RE: [PATCH] drm/amdgpu: add support to SMU debug option

"Yu, Lang" <Lang.Yu@xxxxxxx> · Wed, 1 Dec 2021 11:37:24 +0000

[AMD Official Use Only]

>-----Original Message-----
>From: Koenig, Christian <Christian.Koenig@xxxxxxx>
>Sent: Wednesday, December 1, 2021 7:29 PM
>To: Yu, Lang <Lang.Yu@xxxxxxx>; Christian König
><ckoenig.leichtzumerken@xxxxxxxxx>; amd-gfx@xxxxxxxxxxxxxxxxxxxxx
>Cc: Deucher, Alexander <Alexander.Deucher@xxxxxxx>; Lazar, Lijo
><Lijo.Lazar@xxxxxxx>; Huang, Ray <Ray.Huang@xxxxxxx>
>Subject: Re: [PATCH] drm/amdgpu: add support to SMU debug option
>
>Am 01.12.21 um 12:20 schrieb Yu, Lang:
>> [AMD Official Use Only]
>>
>>> -----Original Message-----
>>> From: Christian König <ckoenig.leichtzumerken@xxxxxxxxx>
>>> Sent: Wednesday, December 1, 2021 6:49 PM
>>> To: Yu, Lang <Lang.Yu@xxxxxxx>; Koenig, Christian
>>> <Christian.Koenig@xxxxxxx>; amd-gfx@xxxxxxxxxxxxxxxxxxxxx
>>> Cc: Deucher, Alexander <Alexander.Deucher@xxxxxxx>; Lazar, Lijo
>>> <Lijo.Lazar@xxxxxxx>; Huang, Ray <Ray.Huang@xxxxxxx>
>>> Subject: Re: [PATCH] drm/amdgpu: add support to SMU debug option
>>>
>>> Am 01.12.21 um 11:44 schrieb Yu, Lang:
>>>> [AMD Official Use Only]
>>>>
>>>>
>>>>
>>>>> -----Original Message-----
>>>>> From: Koenig, Christian <Christian.Koenig@xxxxxxx>
>>>>> Sent: Wednesday, December 1, 2021 5:30 PM
>>>>> To: Yu, Lang <Lang.Yu@xxxxxxx>; amd-gfx@xxxxxxxxxxxxxxxxxxxxx
>>>>> Cc: Deucher, Alexander <Alexander.Deucher@xxxxxxx>; Lazar, Lijo
>>>>> <Lijo.Lazar@xxxxxxx>; Huang, Ray <Ray.Huang@xxxxxxx>
>>>>> Subject: Re: [PATCH] drm/amdgpu: add support to SMU debug option
>>>>>
>>>>> Am 01.12.21 um 10:24 schrieb Lang Yu:
>>>>>> To maintain system error state when SMU errors occurred, which
>>>>>> will aid in debugging SMU firmware issues, add SMU debug option support.
>>>>>>
>>>>>> It can be enabled or disabled via amdgpu_smu_debug debugfs file.

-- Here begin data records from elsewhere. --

DFT results

- Pm-3n Nb3Te(111) on P21/m V2O5(001): r²SCAN+rVV10 shortest distance across 1.99 Å, interface dipole -3.47 eV
- 2D heterostructure SiH/HfNBr: HSE06 with r²SCAN's spin-orbit shift computed lower sheet's gap 2.97 eV, computed upper sheet's gap 2.91 eV
- ZnIn₂Se₄(100) deposited on ZnSe(110): r²SCAN+rVV10 work of separation 0.280 J/m², shortest distance across 2.41 Å, interface dipole 0.598 eV
- Ti₃In (Pm3̄n, cubic): DFT (r2SCAN) Young's modulus 141 GPa
- MgAu(110) contact on AlN(101̄0): r²SCAN+rVV10 with HSE06 band edges (remark: this method failed a lab check: a barrier's change between two metals on one substrate) electron barrier 3.05 eV, hole barrier 2.59 eV
- HfOS (hafnium oxysulfide) (P2₁3, cubic): TASK computed excess of the least direct gap over the band gap in TASK 0.75 eV
- 2D heterostructure BiI₃/WSi₂N₄: HSE06 with r²SCAN's spin-orbit shift computed lower sheet's gap 2.73 eV, computed upper sheet's gap 2.16 eV
- CaCdAsF (P4/nmm): HSE06 with spin-orbit coupling where it matters, at 300 K density-of-states mass of the holes in HSE06 1.48 mₑ
- CdSeTe (Te content 68.75%)/InPSb (Sb content 37.5%) heterojunction, pseudomorphic on CdSe₀.₆₈₇₅Te₀.₃₁₂₅(110): HSE06 with spin–orbit coupling (remark: this method failed a lab check: barrier for electrons) electron barrier from the first layer into the second -0.499 eV
- PbF₂(111)/CuSbS₂(001) stack: r²SCAN+rVV10 with HSE06 band edges valence offset (film less substrate) -1.85 eV, conduction offset (film less substrate) 1.94 eV
- 4H SiC(112̄0) deposited on Ta₃N₅(110): r²SCAN+rVV10 work of separation 2.23 J/m², shortest distance across 1.77 Å, interface dipole 1.23 eV
- GdSi/SiGe(100): DFT (r2SCAN) interface energy 0.686 J/m²
- V₃Ge/SiGe(110): DFT (r2SCAN) interface energy 0.784 J/m²
- ThIr₅(0001) contact on AlSb(100), fit 3: r²SCAN+rVV10 with HSE06 band edges (remark: this method failed a lab check: a barrier's change between two metals on one substrate) electron barrier 1.11 eV, hole barrier 0.445 eV
- 1L WSi₂N₄/Pt(111) interface: r²SCAN+rVV10 unrelaxed work of separation 0.554 J/m², spacing 3.11 Å, work function of the contact 5.82 eV, change of vacuum level on adding the sheet -0.951 eV
- RbI(100) deposited on Ba₄As₂O(001): r²SCAN+rVV10 work of separation 0.474 J/m², shortest distance across 3.50 Å, interface dipole 0.365 eV
- NbIr(101) deposited on LaOCl(001): r²SCAN+rVV10 shortest distance across 2.59 Å, interface dipole 0.637 eV
- GaN–a-HfMgO₃ interface: r²SCAN with hybrid band edges (remark: a learned potential made the glass) hole barrier 1.26 eV
- TiRu(110) deposited on t-ZrO₂(100): r²SCAN+rVV10 shortest distance across 2.05 Å, interface dipole 1.89 eV
- Er₂RuIr (Fm3̄m, cubic), partner: Cu(001): r²SCAN+rVV10 work of adhesion to Cu(001) by r2SCAN+rVV10 3.20 J/m², wetting ratio with Cu(001) by r2SCAN+rVV10 0.78
- TiSe₂(0001) contact on BaTe(100): r²SCAN+rVV10 with HSE06 band edges (remark: this method failed a lab check: a barrier's change between two metals on one substrate) electron barrier 1.92 eV, hole barrier 0.125 eV
- HfNF (R3̄m, rhombohedral): DFT (r2SCAN) energy given off on taking up solid Cu 0.00 eV per Cu atom, mass that the first step takes up as Cu 0.0 %
- ZrSi(010) deposited on SrTiO₃(100): r²SCAN+rVV10 shortest distance across 1.86 Å, interface dipole 0.409 eV
- Pnma CaTiO3(010) on I4mm BaSrTi2O6(110) [perovskite (100)]: r²SCAN+rVV10 with HSE06 band edges valence offset (film less substrate) -0.382 eV, conduction offset (film less substrate) 0.239 eV
- Pm-3m K3OI(100) on I4/mmm Ca4As2O(001): r²SCAN+rVV10 work of separation 1.02 J/m², shortest distance across 2.20 Å, interface dipole -2.85 eV
- Eu on GaP(001): DFT (r2SCAN) interface energy -2.84 J/m²
- LaRhSiO (P4/nmm): DFT (r2SCAN) formation energy -2.14 eV per atom
- WTe₃O₁₂ (R3̄, rhombohedral): r²SCAN+rVV10 density 6.51 g/cm³, energy above competing phases 38 meV/atom, cohesive energy 4.44 eV/atom
- MgF₂(100) deposited on KBrO₃(112̄0): r²SCAN+rVV10 work of separation 0.571 J/m², shortest distance across 2.13 Å, interface dipole 2.27 eV
- Fm-3m CaS(100) on Pnma Sb2Se3(101), fit 2: r²SCAN+rVV10 work of separation 0.354 J/m², shortest distance across 3.02 Å, interface dipole -0.536 eV
- Zr₃ReOsSi₂ (I4₁md, tetragonal): DFT (r2SCAN) density 9.80 g/cm³, energy above competing phases 344 meV/atom, cohesive energy 6.49 eV/atom, states at Fermi level 0.45 per eV per atom
- Nb(100) deposited on WSi₂(001): r²SCAN+rVV10 work of separation 5.07 J/m², shortest distance across 2.70 Å, contact potential -0.610 eV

>>>>>> When enabled, it makes SMU errors fatal.
>>>>>> It is disabled by default.
>>>>>>
>>>>>> == Command Guide ==
>>>>>>
>>>>>> 1, enable SMU debug option
>>>>>>
>>>>>>     # echo 1 > /sys/kernel/debug/dri/0/amdgpu_smu_debug
>>>>>>
>>>>>> 2, disable SMU debug option
>>>>>>
>>>>>>     # echo 0 > /sys/kernel/debug/dri/0/amdgpu_smu_debug
>>>>>>
>>>>>> v3:
>>>>>>     - Use debugfs_create_bool().(Christian)

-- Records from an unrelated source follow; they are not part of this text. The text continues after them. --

First-principles data

Within HSE06+D3(BJ), Ti2HfTe6 (P-31m) (-2% biaxial strain in the (0001) plane) is found to have a density of states within about 0.2 eV of the Fermi level of 0.302 states/eV per atom and a mean in-plane stress, positive in tension of -2.185 GPa.
Within MS2, hexagonal close-packed Al (+1.6% uniaxial strain along [0001], other dimensions held) is found to have a density of states within about 0.2 eV of the Fermi level of 0.409 states/eV per atom, a mean Fermi velocity of 15.43 10⁵ m/s and a uniaxial stress, positive in tension of 1.710 GPa.
In2BiSe (R-3m) (on the lattice of In2BiTe) was studied in r2SCAN meta-GGA, where its density of states within about 0.2 eV of the Fermi level equals 0.424 states/eV per atom and its mean Fermi velocity equals 8.104 10⁵ m/s.
Within r2SCAN meta-GGA, Pb2Mg4BaSi (P4/mmm) is found to have a density of states within about 0.2 eV of the Fermi level of 0.238 states/eV per atom.
Within HISS, TiAl2 (Pmmn) is found to have a density of states within about 0.2 eV of the Fermi level of 0.403 states/eV per atom.
Measurements on GaNi2Mn (Fm-3m) find an ordered moment of 2.27 μB (for Mn, 230 K, Mn on Mn site). GaNi2Mn (P4/mmm) (on the lattice of MnIr2Ga) was studied in BLYP, where its density of states within about 0.2 eV of the Fermi level equals 0.663 states/eV per atom, its mean Fermi velocity equals 3.624 10⁵ m/s, its spin polarisation near the Fermi level equals -37.43 % and its largest spin moment on one atom equals 3.617 μB.
Within rVV10, Nb3Se2Te4 (P3m1) is found to have a density of states within about 0.2 eV of the Fermi level of 1.093 states/eV per atom.
LaAl2Ca (Fm-3m) was studied in LDA (VWN), where its density of states within about 0.2 eV of the Fermi level equals 0.750 states/eV per atom and its mean Fermi velocity equals 4.270 10⁵ m/s.
Within HSE06 hybrid DFT, SnNi2Au (P4/mmm) is found to have a density of states within about 0.2 eV of the Fermi level of 0.306 states/eV per atom, a mean Fermi velocity of 6.735 10⁵ m/s, a shear modulus (Hill average) of 48.47 GPa, a Young's modulus (Hill average) of 132.3 GPa, an elastic constant C11 of 253.9 GPa and an elastic constant C12 of 84.48 GPa.
Within HSE12s+SOC, PtAgCaGe2 (I-4m2) is found to have a density of states within about 0.2 eV of the Fermi level of 0.362 states/eV per atom.
Al2Cu2PtIrZr2 (P-4m2) was studied in HISS, where its density of states within about 0.2 eV of the Fermi level equals 0.436 states/eV per atom.
Within SCAN, GaZn2Mo (P4/mmm) is found to have a density of states within about 0.2 eV of the Fermi level of 0.568 states/eV per atom and a mean Fermi velocity of 3.770 10⁵ m/s.
NiRh2Mo3 (P-6m2) was studied in DFT (PBEsol), where its density of states within about 0.2 eV of the Fermi level equals 0.927 states/eV per atom.
Within r2SCAN meta-GGA, NiPdGe (P4/nmm) (-1.5% biaxial strain in the (110) plane) is found to have a density of states within about 0.2 eV of the Fermi level of 0.162 states/eV per atom, an energy relative to the unstrained cell of 6.304 meV/atom and a mean in-plane stress, positive in tension of -5.107 GPa.
Within HSE06+D3(BJ), 1T-VSe2 (P-3m1) (remark: doubtful: the cells may be in different spin or electronic states, so their differences needn't come from the stated change) is found to have a density of states within about 0.2 eV of the Fermi level of 0.198 states/eV per atom, a spin polarisation near the Fermi level of 77.22 % and a largest spin moment on one atom of 1.282 μB.
Within HSE06 hybrid DFT, Heusler AlPd2Zr is found to have a density of states within about 0.2 eV of the Fermi level of 0.544 states/eV per atom and a mean Fermi velocity of 4.937 10⁵ m/s.
Within HSE06 hybrid DFT, Zn3Si5 (R-3m) is found to have a density of states within about 0.2 eV of the Fermi level of 0.344 states/eV per atom.
PbSnTl2Se3 (Cm) (on the lattice of Tl2SnPbS3) was studied in DFT (PBEsol), where its density of states within about 0.2 eV of the Fermi level equals 0.061 states/eV per atom.
Within DFT (PBEsol), Ti2Hf2O (P4/mmm) is found to have a density of states within about 0.2 eV of the Fermi level of 0.861 states/eV per atom, a shear modulus (Hill average) of 76.94 GPa, a Young's modulus (Hill average) of 197.2 GPa, an elastic constant C11 of 207.8 GPa, an elastic constant C12 of 122.0 GPa and an elastic constant C13 of 107.4 GPa.
InPt2Sr2Si (P4mm) was studied in HSEsol+SOC, where its density of states within about 0.2 eV of the Fermi level equals 0.572 states/eV per atom.
Within HSE06 hybrid DFT, MoZrSe3Te (P3m1) (+3% shear strain between [1-100] and [0001]) is found to have a density of states within about 0.2 eV of the Fermi level of 0.233 states/eV per atom.
KAg2 (Imma) was studied in HISS, where its density of states within about 0.2 eV of the Fermi level equals 0.312 states/eV per atom.
CuPtTi4 (P4/mmm) (on the lattice of Ti4PtAg) was studied in BEEF-vdW, where its density of states within about 0.2 eV of the Fermi level equals 0.753 states/eV per atom.
Within r2SCAN meta-GGA, LaSiAl (P6_3/mmc) (on the lattice of LaGaAl) (remark: doubtful) is found to have a density of states within about 0.2 eV of the Fermi level of 0.307 states/eV per atom.
ZrTiPd (P4/nmm) (+1.6% biaxial strain in the (001) plane) was studied in optPBE-vdW, where its density of states within about 0.2 eV of the Fermi level equals 0.811 states/eV per atom, its energy relative to the unstrained cell equals 2.241 meV/atom and its mean in-plane stress, positive in tension equals 1.791 GPa.
CdAuNi2 (P4/mmm) (-1% uniaxial strain along [100]) was studied in DFT-LDA, where its density of states within about 0.2 eV of the Fermi level equals 0.820 states/eV per atom, its mean Fermi velocity equals 3.271 10⁵ m/s, its energy relative to the unstrained cell equals 0.342 meV/atom and its uniaxial stress, positive in tension equals -0.510 GPa.
AgPt8 (I4/mmm) was studied in r2SCAN meta-GGA, where its density of states within about 0.2 eV of the Fermi level equals 1.327 states/eV per atom.
Within r2SCAN meta-GGA, SnMo5 (Cmmm) is found to have a density of states within about 0.2 eV of the Fermi level of 0.850 states/eV per atom, a Drude plasma energy (mean over directions) of 4.677 eV and a resistivity times mean free path, ρλ (mean over directions) of 9.324 10⁻¹⁶ Ω m².
CuAg2Mo2 (I4mm) (+2.4% uniaxial strain along [001]) was studied in DFT-LDA, where its density of states within about 0.2 eV of the Fermi level equals 0.712 states/eV per atom.
Within WC, Ga3NiSr (I4mm) is found to have a density of states within about 0.2 eV of the Fermi level of 0.505 states/eV per atom.
Ta2Se (P4/nmm) was studied in DFT-LDA, where its density of states within about 0.2 eV of the Fermi level equals 0.591 states/eV per atom.
GaYLaGe (Amm2) was studied in DFT (PBEsol), where its density of states within about 0.2 eV of the Fermi level equals 0.804 states/eV per atom, its mean Fermi velocity equals 2.651 10⁵ m/s, its shear modulus (Hill average) equals 43.30 GPa, its Young's modulus (Hill average) equals 107.5 GPa, its Drude plasma energy (mean over directions) equals 3.015 eV and its resistivity times mean free path, ρλ (mean over directions) equals 17.64 10⁻¹⁶ Ω m².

>>>>>>     - Put variable into smu_context struct.
>>>>>>     - Don't resend command when timeout.
>>>>>>
>>>>>> v2:
>>>>>>     - Resend command when timeout.(Lijo)

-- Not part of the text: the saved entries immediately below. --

Calculated properties

orthorhombic dicalcium germanide by B3LYP -> computed band gap 1.35 eV
Au2 Nb1 in P6/mmm by BEEF-vdW -> volume per atom 17.9 Å^3/atom [measured: volume = 16.89 Å³/atom (diffraction)]
wurtzite cadmium sulphide by HSEsol -> highest phonon frequency as q → 0 including the nonanalytic term 306 1/cm [measured: zone-centre LO phonon = 306 cm⁻¹ (wurtzite, A1)]
rock salt calcium sulfide in Fm-3m, at the r²SCAN equilibrium geometry by r2SCAN with independent particles and HSE06's gap, at 589 nm -> RI 2.20, linear birefringence 0.000
nickel orthovanadate in Cmce by r2SCAN+D3 -> enthalpy of formation -1.97 eV/atom
aluminum tungstate in Pbcn by vdW-DF3-opt2 (remark: without LO-TO splitting) -> highest-frequency Γ mode without LO–TO splitting 1034 1/cm
YB4 in P4/mbm by LAK -> lattice parameter a 7.123 angstrom, cell length c 4.035 angstrom [measured: a = 7.09, c = 4.01 Å (tetragonal D1e)]
bixbyite-type thallic oxide, HSE06-optimized structure by PBEsol with ACBN0's U's -> computed band gap 1.04 eV [measured: band gap = 1.4 eV (degenerate n-type)]
orthorhombic sodium fluoroborate by RPBE -> lattice parameter a 7.164 angstrom, unit-cell parameter b 6.628 angstrom, cell length c 7.122 angstrom [measured: a = 6.842, b = 6.272, c = 6.795 Å (293 K, synchrotron powder XRD, on the paper's own axes)]
α-magnesium antimonide by PBE -> computed band gap 0.10 eV [measured: band gap = 0.82 eV (0 K)]
Ba1 Na1 O9 P3 in P212121 by r2SCAN -> enthalpy of formation -2.63 eV/atom
SrBi2O6 in P-31m by r2SCAN+D3 -> enthalpy of formation -1.53 eV/atom
barium chromate(V) in R-3m by HSEsol -> volume per atom 15.1 Å^3/atom [measured: volume = 15.68 Å³/atom (296 K, diffraction)]
rubidium iron molybdate in P-3m1 by LAK -> lattice parameter a 5.710 angstrom, cell length c 7.401 angstrom [measured: a = 5.69, c = 7.48 Å]
zirconium tin carbide MAX phase by vdW-DF2 -> volume per atom 19.3 Å^3/atom
hexagonal La2O2S in P-3m1 by r2SCANh -> lattice parameter a 4.054 angstrom, cell length c 6.958 angstrom [measured: a = 4.051, c = 6.943 Å (A-type rare earth oxide)]
B3 Ba6 S12 Sb1 in P21/c by vdW-DF2 -> volume per atom 27.9 Å^3/atom [measured: volume = 25.59 Å³/atom (293 K, diffraction)]
C15 CsBi2 by optB88-vdW -> v_L 2.39 km/s, transverse sound velocity 1.19 km/s, T_D 117 K [measured: Debye temperature = 123 K (single crystal, calorimetric, low-temperature specific heat)]
rock salt potassium bromide in Fm-3m by r2SCAN0 -> compression modulus 16 GPa [measured: bulk modulus = 15.2 GPa (NaCl type, mean cation polyhedral modulus, equals crystal's by symmetry)]
tiemannite (mercury selenide) by B3LYP -> volume per atom 31.3 Å^3/atom [measured: volume = 28.15 Å³/atom (diffraction)]
pyrite iron(II) disulfide by vdW-DF2 -> v_L 7.41 km/s, transverse sound velocity 4.72 km/s, T_D 626 K [measured: longitudinal speed of sound = 8000 m/s, or 8 km/s (pyrite, average for the mineral), transverse speed of sound = 5.05 km/s (pyrite, mean value for mineral), Debye temperature = 620 K (calorimetric, high-temperature value from specific heat)]
thallium selenoiodide in P4/mnc, geometry from r2SCAN plus rVV10 nonlocal correlation by r2SCAN+rVV10 with independent particles and HSE06's gap, where absorption reaches 1 per μm -> computed optical band gap energy 2.00 eV [measured: band gap = 1.86 eV]
Na1 O10 Te4 Y1 in P42/nbc by LAK -> enthalpy of formation -1.75 eV/atom
Ge1 K4 P4 S12 in C2/c by PBE+D3 -> volume per atom 25.0 Å^3/atom [measured: volume = 25.91 Å³/atom (293 K, diffraction)]
Ho1 Ir1 in Pm-3m by rVV10 -> enthalpy of formation -0.89 eV/atom [measured: formation enthalpy = -0.836 eV/atom (298 K, high temperature calorimetry)]
B2 nitinol by PBEsol -> lattice parameter a 2.970 angstrom [measured: a = 3.02 Å (CsCl type)]
L12 TaRh3 by MACE-MPA-0 (a learned potential that was trained on PBE), at its own relaxed structure and not DFT's -> volume per atom 14.9 Å^3/atom [measured: volume = 14.38 Å³/atom (diffraction)]
α-niobium dioxide by r2SCAN+D3 -> elastic modulus C33 400 GPa, elastic modulus C44 91.4 GPa, elastic modulus C66 53.1 GPa [measured: C33 = 388 GPa (single crystal, 293 K), C44 = 94 GPa (295 K, ultrasonic velocities), C66 = 57 GPa (low-temperature phase (distorted rutile), single crystal, low temperature)]
hexagonal close-packed rhenium by LDA -> compression modulus 408 GPa [measured: bulk modulus = 365 GPa (hcp)]
tungsten oxytetrafluoride in P-1 by optB86b-vdW -> computed band gap 4.37 eV
C15 HfV2 in Fd-3m by PBEsol -> enthalpy of formation 0.04 eV/atom
antifluorite rubidium sulfide by rVV10 -> computed E_g (direct) 2.01 eV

>>>>>>     - Use debugfs file instead of module parameter.
>>>>>>
>>>>>> Signed-off-by: Lang Yu <lang.yu@xxxxxxx>
>>>>> Well the debugfs part looks really nice and clean now, but one more
>>>>> comment below.
>>>>>
>>>>>> ---
>>>>>>     drivers/gpu/drm/amd/amdgpu/amdgpu_debugfs.c        | 3 +++
>>>>>>     drivers/gpu/drm/amd/pm/inc/amdgpu_smu.h            | 5 +++++
>>>>>>     drivers/gpu/drm/amd/pm/swsmu/smu13/aldebaran_ppt.c | 2 ++
>>>>>>     drivers/gpu/drm/amd/pm/swsmu/smu_cmn.c             | 8 +++++++-
>>>>>>     4 files changed, 17 insertions(+), 1 deletion(-)
>>>>>>
>>>>>> diff --git a/drivers/gpu/drm/amd/amdgpu/amdgpu_debugfs.c
>>>>>> b/drivers/gpu/drm/amd/amdgpu/amdgpu_debugfs.c
>>>>>> index 164d6a9e9fbb..86cd888c7822 100644
>>>>>> --- a/drivers/gpu/drm/amd/amdgpu/amdgpu_debugfs.c
>>>>>> +++ b/drivers/gpu/drm/amd/amdgpu/amdgpu_debugfs.c
>>>>>> @@ -1618,6 +1618,9 @@ int amdgpu_debugfs_init(struct amdgpu_device
>>>>> *adev)
>>>>>>     	if (!debugfs_initialized())
>>>>>>     		return 0;
>>>>>>
>>>>>> +	debugfs_create_bool("amdgpu_smu_debug", 0600, root,
>>>>>> +				  &adev->smu.smu_debug_mode);
>>>>>> +
>>>>>>     	ent = debugfs_create_file("amdgpu_preempt_ib", 0600, root,
>adev,
>>>>>>     				  &fops_ib_preempt);
>>>>>>     	if (IS_ERR(ent)) {
>>>>>> diff --git a/drivers/gpu/drm/amd/pm/inc/amdgpu_smu.h
>>>>>> b/drivers/gpu/drm/amd/pm/inc/amdgpu_smu.h
>>>>>> index f738f7dc20c9..50dbf5594a9d 100644
>>>>>> --- a/drivers/gpu/drm/amd/pm/inc/amdgpu_smu.h
>>>>>> +++ b/drivers/gpu/drm/amd/pm/inc/amdgpu_smu.h
>>>>>> @@ -569,6 +569,11 @@ struct smu_context
>>>>>>     	struct smu_user_dpm_profile user_dpm_profile;
>>>>>>
>>>>>>     	struct stb_context stb_context;
>>>>>> +	/*
>>>>>> +	 * When enabled, it makes SMU errors fatal.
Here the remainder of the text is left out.